▶ What you have to do
Would you count how many lines of the entries below include the word "states"? Give nothing but the number.

▶ Supplied records
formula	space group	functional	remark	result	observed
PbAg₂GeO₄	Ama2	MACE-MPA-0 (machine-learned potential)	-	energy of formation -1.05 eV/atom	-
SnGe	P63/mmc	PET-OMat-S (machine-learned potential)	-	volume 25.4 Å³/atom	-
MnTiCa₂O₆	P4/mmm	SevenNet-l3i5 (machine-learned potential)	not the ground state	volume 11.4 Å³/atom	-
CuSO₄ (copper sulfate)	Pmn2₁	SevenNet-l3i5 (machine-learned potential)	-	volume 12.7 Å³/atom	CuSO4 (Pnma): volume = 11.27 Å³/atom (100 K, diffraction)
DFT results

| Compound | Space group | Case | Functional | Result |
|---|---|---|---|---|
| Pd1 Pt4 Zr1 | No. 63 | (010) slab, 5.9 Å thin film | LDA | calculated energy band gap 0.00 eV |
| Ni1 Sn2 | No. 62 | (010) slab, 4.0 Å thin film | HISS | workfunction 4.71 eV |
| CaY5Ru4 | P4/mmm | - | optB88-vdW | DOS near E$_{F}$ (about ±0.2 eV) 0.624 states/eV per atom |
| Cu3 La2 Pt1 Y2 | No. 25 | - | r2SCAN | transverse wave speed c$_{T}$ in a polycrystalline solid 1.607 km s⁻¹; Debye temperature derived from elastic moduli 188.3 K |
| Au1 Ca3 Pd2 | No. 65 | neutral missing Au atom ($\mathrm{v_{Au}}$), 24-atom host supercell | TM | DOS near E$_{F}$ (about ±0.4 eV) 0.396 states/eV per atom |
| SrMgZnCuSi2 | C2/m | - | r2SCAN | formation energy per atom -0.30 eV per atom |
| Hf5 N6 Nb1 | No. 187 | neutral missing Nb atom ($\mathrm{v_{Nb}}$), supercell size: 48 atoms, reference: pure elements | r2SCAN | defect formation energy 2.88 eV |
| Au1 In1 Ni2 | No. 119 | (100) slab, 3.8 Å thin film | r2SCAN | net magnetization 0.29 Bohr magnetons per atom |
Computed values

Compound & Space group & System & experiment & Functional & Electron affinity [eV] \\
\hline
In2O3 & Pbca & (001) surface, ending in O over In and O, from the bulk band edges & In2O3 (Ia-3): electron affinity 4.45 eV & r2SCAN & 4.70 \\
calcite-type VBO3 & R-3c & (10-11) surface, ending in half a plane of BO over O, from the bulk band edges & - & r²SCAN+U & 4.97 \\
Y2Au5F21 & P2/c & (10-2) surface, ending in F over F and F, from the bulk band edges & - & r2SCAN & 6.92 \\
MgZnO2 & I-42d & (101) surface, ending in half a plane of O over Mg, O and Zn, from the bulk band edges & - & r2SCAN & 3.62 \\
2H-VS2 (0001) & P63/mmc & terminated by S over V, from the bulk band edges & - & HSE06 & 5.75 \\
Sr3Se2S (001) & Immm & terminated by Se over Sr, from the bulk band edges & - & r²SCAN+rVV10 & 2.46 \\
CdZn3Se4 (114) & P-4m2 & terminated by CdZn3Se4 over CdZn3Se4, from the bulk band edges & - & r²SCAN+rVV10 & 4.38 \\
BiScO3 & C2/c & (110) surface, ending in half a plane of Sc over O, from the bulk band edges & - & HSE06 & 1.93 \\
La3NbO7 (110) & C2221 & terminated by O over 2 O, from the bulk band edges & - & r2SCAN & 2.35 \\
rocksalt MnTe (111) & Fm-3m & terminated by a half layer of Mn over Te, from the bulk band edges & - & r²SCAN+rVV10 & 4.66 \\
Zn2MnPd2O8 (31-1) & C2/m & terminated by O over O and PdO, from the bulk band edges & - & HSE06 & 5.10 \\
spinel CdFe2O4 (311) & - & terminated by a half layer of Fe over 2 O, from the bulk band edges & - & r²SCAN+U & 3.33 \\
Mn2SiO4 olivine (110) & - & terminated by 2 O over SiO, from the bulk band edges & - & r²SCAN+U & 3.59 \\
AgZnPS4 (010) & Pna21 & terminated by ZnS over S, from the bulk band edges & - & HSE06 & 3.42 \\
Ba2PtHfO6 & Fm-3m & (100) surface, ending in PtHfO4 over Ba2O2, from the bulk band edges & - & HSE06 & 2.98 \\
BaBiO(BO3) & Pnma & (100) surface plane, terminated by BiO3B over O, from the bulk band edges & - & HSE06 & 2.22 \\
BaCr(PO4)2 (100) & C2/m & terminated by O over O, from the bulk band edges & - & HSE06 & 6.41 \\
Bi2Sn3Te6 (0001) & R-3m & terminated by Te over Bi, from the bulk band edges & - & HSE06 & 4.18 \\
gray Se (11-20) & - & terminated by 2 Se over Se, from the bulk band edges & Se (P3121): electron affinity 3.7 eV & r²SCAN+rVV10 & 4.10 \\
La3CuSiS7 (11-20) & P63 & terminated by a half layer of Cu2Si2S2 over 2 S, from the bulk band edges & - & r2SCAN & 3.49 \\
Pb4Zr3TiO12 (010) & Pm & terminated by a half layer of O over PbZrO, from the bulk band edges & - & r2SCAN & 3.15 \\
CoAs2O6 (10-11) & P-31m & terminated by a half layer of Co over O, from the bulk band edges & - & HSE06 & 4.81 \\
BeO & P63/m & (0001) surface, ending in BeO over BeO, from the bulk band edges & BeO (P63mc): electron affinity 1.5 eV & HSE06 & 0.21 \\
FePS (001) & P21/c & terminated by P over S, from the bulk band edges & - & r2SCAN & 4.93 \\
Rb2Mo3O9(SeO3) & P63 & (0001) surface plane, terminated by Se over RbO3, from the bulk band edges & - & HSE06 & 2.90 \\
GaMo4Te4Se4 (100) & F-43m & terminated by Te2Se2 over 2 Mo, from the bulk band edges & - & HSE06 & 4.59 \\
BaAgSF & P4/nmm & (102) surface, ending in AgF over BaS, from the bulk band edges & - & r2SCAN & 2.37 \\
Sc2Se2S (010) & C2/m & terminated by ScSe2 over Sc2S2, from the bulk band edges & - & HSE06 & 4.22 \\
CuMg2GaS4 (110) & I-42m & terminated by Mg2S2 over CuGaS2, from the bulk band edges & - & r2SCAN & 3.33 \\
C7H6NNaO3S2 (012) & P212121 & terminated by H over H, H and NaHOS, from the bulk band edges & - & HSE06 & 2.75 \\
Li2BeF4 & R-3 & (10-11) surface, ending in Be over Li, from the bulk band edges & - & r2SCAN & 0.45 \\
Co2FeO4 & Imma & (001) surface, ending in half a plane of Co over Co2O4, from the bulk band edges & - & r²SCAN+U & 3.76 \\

▶ Solution to this exercise
2